Repeat only the stretch of lines below that runs from the line with "remark: not the ground state" through the line with "SiSbSe3, neutral Se", unaltered.

__INFORMATION PROVIDED__:
>>>>

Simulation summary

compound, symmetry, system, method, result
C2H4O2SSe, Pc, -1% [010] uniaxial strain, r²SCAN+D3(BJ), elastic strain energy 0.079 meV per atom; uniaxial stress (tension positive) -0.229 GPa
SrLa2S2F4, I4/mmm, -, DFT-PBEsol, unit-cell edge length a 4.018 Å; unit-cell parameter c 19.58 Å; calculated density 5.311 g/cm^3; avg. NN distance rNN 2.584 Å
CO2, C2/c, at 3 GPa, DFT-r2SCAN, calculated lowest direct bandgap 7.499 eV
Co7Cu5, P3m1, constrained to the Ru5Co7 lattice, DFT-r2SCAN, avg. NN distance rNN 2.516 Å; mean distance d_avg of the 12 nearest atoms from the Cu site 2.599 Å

<<<<
>>>>

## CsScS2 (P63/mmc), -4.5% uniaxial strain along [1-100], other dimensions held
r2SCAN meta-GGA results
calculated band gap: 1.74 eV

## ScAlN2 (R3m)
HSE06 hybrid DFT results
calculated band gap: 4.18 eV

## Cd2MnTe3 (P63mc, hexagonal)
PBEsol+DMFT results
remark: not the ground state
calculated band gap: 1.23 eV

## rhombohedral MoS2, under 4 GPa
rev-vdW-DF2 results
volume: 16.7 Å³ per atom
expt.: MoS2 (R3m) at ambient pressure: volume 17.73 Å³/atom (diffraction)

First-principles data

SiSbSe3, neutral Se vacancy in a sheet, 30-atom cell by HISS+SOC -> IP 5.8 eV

<<<<

__ANSWER BOX__:
remark: not the ground state
calculated band gap: 1.23 eV

## rhombohedral MoS2, under 4 GPa
rev-vdW-DF2 results
volume: 16.7 Å³ per atom
expt.: MoS2 (R3m) at ambient pressure: volume 17.73 Å³/atom (diffraction)

First-principles data

SiSbSe3, neutral Se vacancy in a sheet, 30-atom cell by HISS+SOC -> IP 5.8 eV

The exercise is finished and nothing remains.